9565 - Imagining the Community - "Community" has becomes something of a catchword in widely divergent theoretical discourses. On the one hand, Benedict Anderson has been enormously influential in prompting reconsiderations of nationalism and colonialism in terms of an imaginative construction of community; and on the other Jean-Luc Nancy has initiated a more deconstructive rethinking of what might be termed the ontology of community. However different, these and other theorizations would all seem to suggest that community cannot unproblematically be described in the conventional terms that dominated its thinking at least since Rousseau, that is, as a restricted social bond.
This course will trace a number of different conceptions of community, principally from the Enlightenment to contemporary theory, taking up questions such as the relation of community to the subject, the relation of community to society, literary communities, and so forth. It will approach these and other questions by grouping works with common concerns (nation and nationalism, the gender of community, etc) but taken from a number of approaches in order to examine how the concept is constructed in different disciplines.
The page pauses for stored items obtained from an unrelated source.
Simulation summary

We ran r²SCAN on amorphous 85TiO2-10GeO2-5SiO2 (mol%) (remark: a learned potential made the glass) and found that its DC dielectric constant is 24.049.

We ran r²SCAN on amorphous Si53B47 oxynitride with 46% N (remark: a learned potential made the glass) and found that its DC dielectric constant is 5.109.

When amorphous As15Ge14Se51Te20 is calculated with r²SCAN (remark: a learned potential made the glass), the DC dielectric constant is 11.303.

We ran r²SCAN on amorphous 75SiO2-18.1Y2O3-6.9Al2O3 (mol%) (remark: a learned potential made the glass) and found that its DC dielectric constant is 9.228.

We ran r²SCAN on a-Ge24Ga12Te64 (remark: a learned potential made the glass) and found that its DC dielectric constant is 22.667.

We ran r²SCAN on amorphous 61Al2O3-39B2O3 (mol%) (remark: a learned potential made the glass) and found that its DC dielectric constant is 6.431.

When a-Al0.78Si0.22O1.447N0.109 is calculated with r²SCAN (remark: a learned potential made the glass), the DC dielectric constant is 7.858.

We ran r²SCAN on amorphous Si0.57B0.43OxNy (N/(N+O) = 0.16) (remark: a learned potential made the glass) and found that its DC dielectric constant is 4.142.

We ran r²SCAN on amorphous 87.6SiO2-12.4B2O3 (mol%) (remark: a learned potential made the glass) and found that its DC dielectric constant is 3.581.

When a-B68H12C11N9 (mass density 2.025 g cm⁻³) is calculated with r²SCAN (remark: a learned potential made the glass), the DC dielectric constant is 11.983.

When a-Si75N25 (mass density 2.448 g cm⁻³) is calculated with r²SCAN (remark: a learned potential made the glass), the DC dielectric constant is 13.182.

We ran r²SCAN on amorphous 50Ta2O5-25.4Nb2O5-24.6HfO2 (mol%) (remark: a learned potential made the glass) and found that its DC dielectric constant is 19.382.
Simulation summary

LAK on r2SCAN geometries predicts that a Ga atom (bonded to 4 O; to 5 O without the defect; 2.31 Å from the defect) at an O vacancy (charge 0; the missing O was bonded to 3 Ga; nearest metals Ga at 1.4 Å, Ga at 1.6 Å, Ga at 2.3 Å, Zn at 3.2 Å and Ga at 3.3 Å) in amorphous Ga-Zn oxide (Ga:Zn = 2:1) (remark: such values missed their lab check; a learned potential made the glass; the sign means little, as η is near 1) has a gallium-71 quadrupolar coupling C_Q of 14.3 MHz.

DFT (LDA) predicts that perovskite praseodymium scandate (remark: this method missed its lab check; 4f levels left out) has a theoretical energy band gap of 4.30 eV. Experimentally, it has a band gap of 4.74 eV.

transition-state theory on RPBE with r2SCAN+rVV10's prefactor gives a single W adatom on a (1×1) Mo bilayer on W(110) (remark: not checked against measurements; the added element's arrangement is assumed) a single-path hopping rate in the most favorable direction at 25 °C of 1.6 s⁻¹, a single-path hopping rate in the most favorable direction at 100 °C of 420 s⁻¹, a single-path hopping rate in the most favorable direction at 250 °C of 230000 s⁻¹ and a single-path hopping rate in the most favorable direction at 400 °C of 7.8e+06 s⁻¹.

RPBE + a wind-force scattering model gives the jump of one solute Mn atom into a neighboring Cu vacancy in Cu (space group Fm-3m) (2.53 Å jump with fractional vector 0, 0.5, 0.5) (remark: the same calculation in r2SCAN missed its lab check; the functionals differ widely) a wind effective valence times resistivity, K, with the current parallel to the atomic jump (negative sign for a wind force along the electron flow) of -60 uOhm cm.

DFT results

chalcopyrite AgAlS2 (I-42d, no. 122), +1.2% biaxial strain in the (110) plane / PBEsol (remark: without LO-TO splitting) / highest-frequency Γ mode without LO–TO splitting 428 1/cm
clausthalite (PbSe) / PET-OMAD-S (machine-learned potential) / compression modulus 48 GPa; vs experimental value: bulk modulus = 47.9 GPa (rock salt, 298 K, high-pressure neutron powder diffraction)
ZrPt2O6 (P-31m, no. 162) / HSE06 / calculated E_gap 3.12 eV
TlF (P4/nmm, no. 129), at 1 GPa / r2SCAN+rVV10 / ΔV/V_0 -3.523 %
TiV2C2 (R-3m, no. 166) / PBEsol / lowest zone-center optical phonon frequency (negative if imaginary) 164.6 1/cm
9R-BaRuO3 (R-3m), -1.6% uniaxial strain along [0001] / r2SCAN / unit-cell edge length a 5.777 Å / lattice parameter c 21.21 Å / theoretical density 6.982 g/cm^3 / average nearest-neighbor distance 2.166 Å / shortest Ru–neighbor distance in the first coordination shell 1.965 Å / longest Ru–neighbour distance in the first coordination sphere 2.000 Å; vs experimental value: unstrained BaRuO3 (R-3m): a = 5.755, c = 21.621 Å (diffraction)
Ba2SnO4 (Pbam, no. 55) / PBEsol (remark: without LO-TO splitting) / highest-frequency Γ mode without LO–TO splitting 564 1/cm
PtNiTe4 (C2/m) / rVV10 / compression modulus 53 GPa
RhNi3Al4 (Im-3m) / rMS-RPBEl / average DOS within approximately ±0.2 eV of the Fermi level 0.552 states/eV per atom
PtPd2Al (P4/mmm, no. 123) / r2SCAN / lowest zone-center optical phonon frequency (negative if imaginary) 108.8 1/cm
1T-PtS2 (P-3m1) / rVV10 (remark: without LO-TO splitting) / highest-frequency Γ mode without LO–TO splitting 319 1/cm; vs experimental value: PtS2 (P-3m1): highest zone-centre phonon = 343 cm⁻¹ (film, Raman)
perovskite KTaO3, started as P4mm / LDA / modulus of rigidity (Hill average) 134.8 GPa / Hill Young's modulus E_H 335.7 GPa / elastic tensor component C11 495.6 GPa / elastic tensor component C12 81.83 GPa / elastic tensor component C44 100.5 GPa; vs experimental value: shear modulus = 124 GPa, Young's modulus = 316 GPa, C11 = 434.4 GPa (cubic perovskite, single crystal, Brillouin scattering), C12 = 102.7 GPa (cubic perovskite, single crystal, Brillouin scattering), C44 = 107.1 GPa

Simulation summary

- O2RbTl (R3m, no. 160): SOGGA enthalpy of formation -1.0 eV per atom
Simulation summary

- La_Ti in the TiN(001)–m-ZrO<sub>2</sub>(010)–TiN(001) capacitor stack with 5.5 surplus O per nm², in the interfacial atomic layer of the electrode at interface 1, 5 N and 1 O nearest neighbours, areal density 9.2×10¹³ cm⁻²: r2SCAN (remark: one site in one model; not checked against measurements) formation energy at the electrode's Fermi level (against double hcp La and hcp Ti) 1.03 eV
Calculated properties

Calculations on Al₅Ni₄Co (P3m1) (at 2 GPa) with PBEsol yield a mean atomic volume of 12.3 Å³ per atom.
Calculations on Al₄AgCuNi₆ (I4/mmm) with PET-OMat-S (machine-learned potential) yield a mean atomic volume of 12.3 Å³ per atom.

Examining the long shadow cast by Heidegger, for instance, how Hegel or Irigaray read Antigone, or how Star Trek can be read as a revisiting of Rousseau, the course will attempt to come to an understanding of what might itself be called a kind of community of writing.
Some likely readings: Anderson, Imagine Community; Nancy, The Inoperative Community; Blanchot, The Unavowable Community; Heidegger, Being and Time (selections); Kristeva, Nations Without Nationalism (selections); Rousseau, The Social Contract; Kant, selected essays on history; Lingis, The Community of Those Who Have Nothing in Common (selections); Marx, The Communist Manifesto; Laclau and Mouffe, Hegemony and Socialist Strategy (selections).